This chap is on campus and I shall just refer to him as J (Nope, no intent in that. Just an arbitrary letter I picked up, since it happened to be the first letter of the word... Just… Yeah…that’s it….just…)

Well, J happens to believe that the best way to impress people about how “cool”, hip and happening he is, is to tell everyone around how he can get any woman into bed and how he’s been “doing” women all over the place…this despite having a girlfriend whom everyone knew and despite looking and sounding like something the cat brought in. Oh, and lest I forget, in Term-1, during the first week, he had openly announced to all who cared to listen, his firm intent to “do” the woman that later became his “serious” girlfriend for some time…

*Sigh*. No wonder we guys get blamed for being a-holes. At times, I can see the point…

A-hole No. 2:

This also happens to be a guy on campus and he also happens to be the so-called Academic Secretary of our batch (the Students Council rep responsible for academic affairs and forming the link between the faculty and the students). Well, in case you’re wondering why he’s classified here, let me get to the nub of things.

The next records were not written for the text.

According to PBEsol, a (001) slab of ZnWO₄ (zinc tungsten oxide) [P2₁/c] (10.3 Å thick film) has a surface energy of 0.72 J/m2.
At the LDA level, the (100) surface of Ni7GaAs2 [I4/mmm] (7.2 Å film) (remark: doubtful: it includes the strain energy of another functional's geometry) shows a surface energy of 1.80 J/m2.
According to HSE06, K₂IrCl₂Br₄(001) surface [C2/m] (5.8 Å thick film) (remark: doubtful: it includes the strain energy of another functional's geometry) has a surface energy of 0.05 J/m2.
At the HISS level, a (111) slab of Ni₆In₂C (nickel indium carbide) [Fm3̄m] (13.0 Å thick film) (remark: doubtful: it includes the strain energy of another functional's geometry) shows a surface energy of 1.62 J/m2.
At the MACE-MPA-0 (machine-learned potential) level, intermetallic Ag₃Zn₃In(0001) surface [P6₃/m] (7.0 Å thick film) shows a surface energy of 0.59 J/m2.
According to PBEsol, Sc₄Te₄Se(110) surface [C2/m] (3.8 Å thick film) has a surface energy of 0.67 J/m2.
According to r²SCAN, intermetallic Rh₂Pt(100) surface [I4/mmm] (4.1 Å thick film) has a surface energy of 2.43 J/m2.
According to PET-OMat-S (machine-learned potential), SrLaTeSe(112̄0) surface [R3m] (6.6 Å thick film) has a surface energy of 0.66 J/m2.
At the r²SCAN level, a (010) slab of HfZr₂TiO₈ (hafnium zirconium titanium oxide) [Imm2] (10.1 Å thick film) (remark: doubtful: a label or description may not fit the structure that was computed) shows a surface energy of 1.17 J/m2.
According to MACE-MPA-0 (machine-learned potential), intermetallic Nb₂IrCo₃(101̄0) surface [P6₃/mmc] (12.3 Å thick film) has a surface energy of 2.29 J/m2.
According to r²SCAN, B19 MoRh(100) surface [Pmma] (6.6 Å thick film) has a surface energy of 2.62 J/m2.
At the PET-MAD-S 1.6 (machine-learned potential) level, Cd₄ZnSSe₄(112̄0) surface [R3m] (6.3 Å thick film) shows a surface energy of 0.41 J/m2.
At the r2SCAN+rVV10 level, a (100) slab of Sc₂Ge (scandium germanide) [P4/nmm] (10.1 Å thick film) shows a surface energy of 1.53 J/m2.
At the PET-OMAD-S (machine-learned potential) level, intermetallic VMo₄Ir₅(110) surface [P4/mmm] (3.9 Å thick film) shows a surface energy of 3.05 J/m2.
At the LDA level, intermetallic BaIr₂(001) surface [P4₃32] (5.0 Å thick film) (remark: doubtful: it includes the strain energy of another functional's geometry) shows a surface energy of 1.90 J/m2.
According to HISS, intermetallic Mg₂PdSn₂(001) surface [I4₁/amd] (19.6 Å thick film) (remark: doubtful: it includes the strain energy of another functional's geometry) has a surface energy of 0.85 J/m2.
At the rev-vdW-DF2 level, IrPTe(001) surface [Pbca] (6.1 Å thick film) (remark: doubtful: it includes the strain energy of another functional's geometry) shows a surface energy of 0.87 J/m2.
According to HSE06, a (100) slab of CdSnZn₂Te₄ (cadmium tin zinc telluride) [C2/m] (6.8 Å thick film) (remark: doubtful: it includes the strain energy of another functional's geometry) has a surface energy of 0.24 J/m2.
At the PBEsol level, a (010) slab of Sr₂CaIn₂As₄ (strontium calcium indium arsenide) [C2/m] (8.5 Å thick film) shows a surface energy of 0.75 J/m2.
According to PBEsol, the (110) surface of Ca5Mg [P4/mmm] (5.6 Å film) has a surface energy of 0.53 J/m2.
At the r²SCAN level, intermetallic MgZrPd₂(110) surface [P4/mmm] (4.5 Å thick film) shows a surface energy of 1.24 J/m2.
At the MACE-MPA-0 (machine-learned potential) level, the (110) surface of CdHgTe2 [I-42d] (9.2 Å film) shows a surface energy of 0.12 J/m2.
According to PET-OMat-S+D3(BJ) (machine-learned potential), CaCu₂GeS₄(100) surface [I4̄2m] (8.7 Å thick film) has a surface energy of 0.83 J/m2.
According to r²SCAN, Mo₂CSi(112̄0) surface [P6̄m2] (5.9 Å thick film) has a surface energy of 2.43 J/m2.
At the PBEsol+U level, a (112̄0) slab of Li₃CuCl₄ (lithium copper chloride) [R3m] (3.8 Å thick film) (remark: doubtful: it includes the strain energy of another functional's geometry) shows a surface energy of 0.20 J/m2.
According to PBEsol, intermetallic CaMgIn(101̄0) surface [P6̄2m] (6.9 Å thick film) has a surface energy of 0.90 J/m2.
According to HSE06, intermetallic Sc₅ZrIn₄(101) surface [P4/mmm] (9.7 Å thick film) (remark: doubtful: it includes the strain energy of another functional's geometry) has a surface energy of 1.36 J/m2.
At the r²SCAN level, the (010) surface of Ta5Sn [Cmmm] (6.8 Å film) shows a surface energy of 3.23 J/m2.
At the r2SCAN+SOC level, a (001) slab of YNbSi (yttrium niobium silicide) [P4/nmm] (15.4 Å thick film) shows a surface energy of 0.88 J/m2.
At the SevenNet-l3i5 (machine-learned potential) level, ZnSiO₃(100) surface [Pnma] (9.8 Å thick film) shows a surface energy of 0.76 J/m2.
At the PET-MAD-S 1.6 (machine-learned potential) level, BeZnGe₂As₄(100) surface [I4̄2m] (11.1 Å thick film) shows a surface energy of 1.04 J/m2.
According to r2SCAN+D3(BJ)-ATM, the (010) surface of NbW2Mo3 [Cmmm] (9.5 Å film) has a surface energy of 4.49 J/m2.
crystal & space group & system & functional & remark & result \\
\hline
B4-type AlN with 25% of its cation sites occupied by B, columnar dopant ordering along the c axis & - & σ = 0, Al36B12N48 cell, uniform +P → layered hexagonal → −P switching & r2SCAN & - & Ps = ΔP/2 along the c axis 145.3 μC cm⁻² \\
Si–H bond cleavage in SiF3-H by F⁻ in aqueous solution & - & associative pathway, 3 additional explicit waters, etchant concentration 1 mol/L & PBE0-D3(BJ)/SMD//B3LYP-D4 & this method missed its lab check & Gibbs free energy of the reactant complex relative to the separated reactants at 25 °C 31.3 kJ/mol; relative Gibbs energy of intermediate 1 (adduct, 25 °C, separated reactants = 0) -27.7 kJ/mol; free energy of the second transition state (formation of the Si–O bond) relative to the isolated reactants at 25 °C -8.3 kJ/mol; relative Gibbs energy of the adduct INT2 (25 °C, separated reactants as zero) -12.4 kJ/mol; Gibbs energy of the third transition state relative to the separated reactants (Si-H breaks and 3 H transfers, 25 °C) 38.5 kJ/mol; Gibbs free energy change from the separated reactants to the product complex at 25 °C -107.7 kJ/mol \\
the gas-phase dissociation ZrFCl → ZrCl + F & - & - & CCSD(T)//ωB97X-D3(BJ) & not checked against measurements; a ground state's spin is unsure & bond strength (BDE, 0 K) 6.95 eV \\
Si-doped polar orthorhombic ZrO2 (Pca2₁) with Si on 6.25% of cation sites & - & (001) film, equibiaxial strain -1%, one SQS realization, cell contents Zr30Si2O64 & PBEsol & not checked against measurements & mean static dielectric constant at fixed strain 27.0; through-thickness static dielectric constant at fixed strain 31.7; average high-frequency dielectric constant ε∞ 5.38; clamped static relative permittivity along a (long axis) 20.4; static dielectric constant along b at fixed strain 28.8; εc at fixed strain (static, polar axis) 31.7 \\
clean (100) surface of TiN & - & full inhibitor layer of (dimethylamino)trimethylsilane (bound by SiMe3(NMe2) → SiC5H14N* + ½ H2), inhibitor coverage 2.2 nm⁻² (molecules), 1.78 nm² cell & r²SCAN+rVV10 & this method missed its lab check on layers' densities and losses; its electronic state is in doubt; this layer may not form & average reaction energy per molecule -0.99 eV; ΔE for re-adding the most weakly bound molecule to the layer -0.99 eV \\
polar orthorhombic (Pca21) Hf0.5Zr0.5O2 with Ga on 3.12% of the cation sites and Ta on 3.12% of the cation sites & - & stress-free, one quasi-random Hf15Zr15GaTaO64 cell & r²SCAN+rVV10 & not checked against measurements & unit-cell edge length a 5.249 Å; b-axis lattice parameter 5.027 Å; unit-cell dimension along the c axis 5.054 Å \\
4H-silicon carbide & - & B in an interstitial position, 4H, q = +1, without phonon-carrier scattering, isotropic average & PBEsol (partly with r²SCAN force constants) + T-matrix and Boltzmann transport & the same calculation in r2SCAN missed its lab check on dopants that give free carriers; the defect's scattering is probably a little low; from a small supercell, whose images affect the defect strongly & concentration of defects at which the phonon thermal conductivity at room temperature falls by 10% 1.1e+19 per cm³; concentration of defects at which the phonon thermal conductivity at room temperature falls by 50% 2.4e+20 per cm³ \\
otherwise H-saturated Si(110) & - & reaction SiH2Cl* + H* → SiH2* + HCl(g) (elimination from an adsorbed fragment; the group's Cl leaves with the other site's H) at two bonded surface atoms (Ge-SiH2Cl and Ge-H), in-plane supercell area 1.25 nm² & RPBE//r²SCAN+rVV10 & not checked against measurements; no saddle was found; the path's product lies well above the lowest & forward reaction barrier, Ea,fwd 2.25 eV \\
gas-phase reaction e + GaFI2 → GaFI + I⁺ + 2e & - & - & r²SCAN-D4//ωB97X-D3(BJ) & not checked against measurements & thermodynamic threshold energy at 0 K 13.18 eV \\
ferroelectric lithium tantalate & - & Ga substitutional on Li, chemical potentials referenced to the elemental phases & HSE06 & not checked against measurements & energy of defect formation with the Fermi level at the gap centre 0.12 eV; stable charge state q at midgap EF 2 e; defect formation energy at the valence band maximum (q = +2) -5.37 eV; defect formation energy at the valence band maximum (q = 0) 4.76 eV \\
reaction AlH2(N(CH3)3)* → AlH(N(CH3)3)* + H* on Al-terminated θ-CuAl2(001) & - & - & rev-vdW-DF2 & this method missed its lab check; the surface itself rearranges & forward barrier Ea,fwd, referenced to the adsorbed reactant 0.53 eV \\
gas-phase reaction HfCpCl3 + SiH3OSiOSiH3 → Hf(SiCl(OSiH3)2)CpCl2 & - & second reactant: a molecular model of a twofold Si, which is a silylene; surface modeled: silica & transition-state theory with Eckart tunneling on r²SCAN-D4//ωB97X-D3(BJ) & not checked against measurements; another of the model's groups binds in the highest saddle, which may lie too low; overstated, as the saddle lies below the reactants & log₁₀ of the second-order rate constant (cm³ molecule⁻¹ s⁻¹) in the infinite-pressure limit at 100 °C -14.1; log₁₀ of the second-order rate constant (cm³ molecule⁻¹ s⁻¹) in the infinite-pressure limit at 200 °C -14.8; log₁₀ of the second-order rate constant (cm³ molecule⁻¹ s⁻¹) in the infinite-pressure limit at 300 °C -15.2; log₁₀ of the second-order rate constant (cm³ molecule⁻¹ s⁻¹) in the infinite-pressure limit at 400 °C -15.5 \\
alpha-GeTe & R3m & interstitial Ag & r²SCAN+rVV10 with HSE06 band edges & a lower state may be missing; spin-orbit coupling matters here, and is left out; less sure for a partly filled d or f shell; this method missed its lab check & charge-state transition level (+/-) referenced to the VBM 0.52 eV; charge-state transition level (+/-) under the CBM 0.20 eV \\
adsorbed SiH2Cl on Si-terminated Mo5Si3(110) & - & - & r²SCAN+rVV10//rev-vdW-DF2 & the same calculation in rev-vdW-DF2 missed its lab check; some starts fell apart, so it may be short-lived & reaction energy to form it from the gases SiH4, HCl and H2 -2.36 eV \\
gaseous RuH⁻ & - & triplet, anion of: ruthenium monohydride & r²SCAN-D4//ωB97X-D3(BJ) & - & electronic energy of the quintet relative to the triplet 0.33 eV \\
CuCl2(001) slab & - & reaction Cu* + 2 Cl* + 2 NH3(g) → Cu vacancy + CuCl2(NH3)2(g) at a top Cu atom (originally bonded to 4 Cl), 1.67 nm² slab cell & HSE06-D3(BJ)//r²SCAN+rVV10 & not checked against measurements; a lower magnetic state may exist; its electronic state is in doubt & overall reaction energy, normalized per atom removed 1.34 eV \\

Think of a cockroach crossed with a really ugly ape and add to the mix the brain of an amoeba (and the voice and expressions of an amoeba, if amoebae have those), and what do you have? Well, you have Pankaj Ghai. Err…yes, that is an arbitrary name I picked for him, coz his parents named him that. Fondly (??) called the “Voice of the Faculty”, Pankaj Ghai is best known for his love of the line, “No, I can’t do that. The faculty (or authorities, as the case may be) may not like it.” Also renowned for his zeal in enforcing deadlines and a moral code, including a ban on late parties and rock shows (they might be abusive you see and we’re only 25!!!), this man would probably read this and go, “Whoo! I’m getting famous!!!!” Oh well, I guess it takes all types…

A-hole No. 3:

Well, strictly speaking, this person was not an a-hole until this incident. Until then, A (as I will refer to him) was quite an acceptable person. I think this conversation will illustrate why this classification soon had to change…Trust me, this was the first time I spoke to him…it was my first day in Engineering College…I’d just entered the hostel…

A: Oye m******od, got a ciggie?
Me: Yeah…here…
A: OK…need it to roll a joint man…do you dope?
Me: Err…no. Cigarettes are where I draw the line.
A: B****od! That is so SAD!!! Anyway, see ya.

(Standing in the canteen after the first day of classes)

X (a senior mademoiselle who later became a good friend): Oh! So, you’re Mike?
Me: Uh, yeah! Why?
X: Well…I heard you have quite a reputation…
Me: Huh? I just got here. How could I have a reputation?
X: Well, there is this chap called A, who has been telling all the girls about how you’re always doping and drinking, can’t construct a single sentence without a swear-word and are just on the lookout for quick sex… His girlfriend is in my hostel, so she came and told me

She was the cousin of a really close friend, hence the candidness. And yeah, I lived with that reputation throughout my four years of Engg. While I don’t really care about it much, I’d still like to know just what made him use the line, “In Bombay either he’s humping some woman, or lying stoned on coke on Juhu Beach!” Hmmm…as a resident of Ranchi who’d never been within a thousand miles of Bombay, I’d really love to know who his source was…

A-hole No. 4:

You know, there was a time when I really wondered if characters like Bertram Wilberforce Wooster really could exist! I mean, it’s rather tough to believe that even an author of the calibre of Sir Pelham Grenville Wodehouse could have had such a vivid imagination as to create someone like that… Well, this chap whom I shall refer to as V in this discussion made me realise that people like Bertie, even if not exactly like bertie, could definitely exist…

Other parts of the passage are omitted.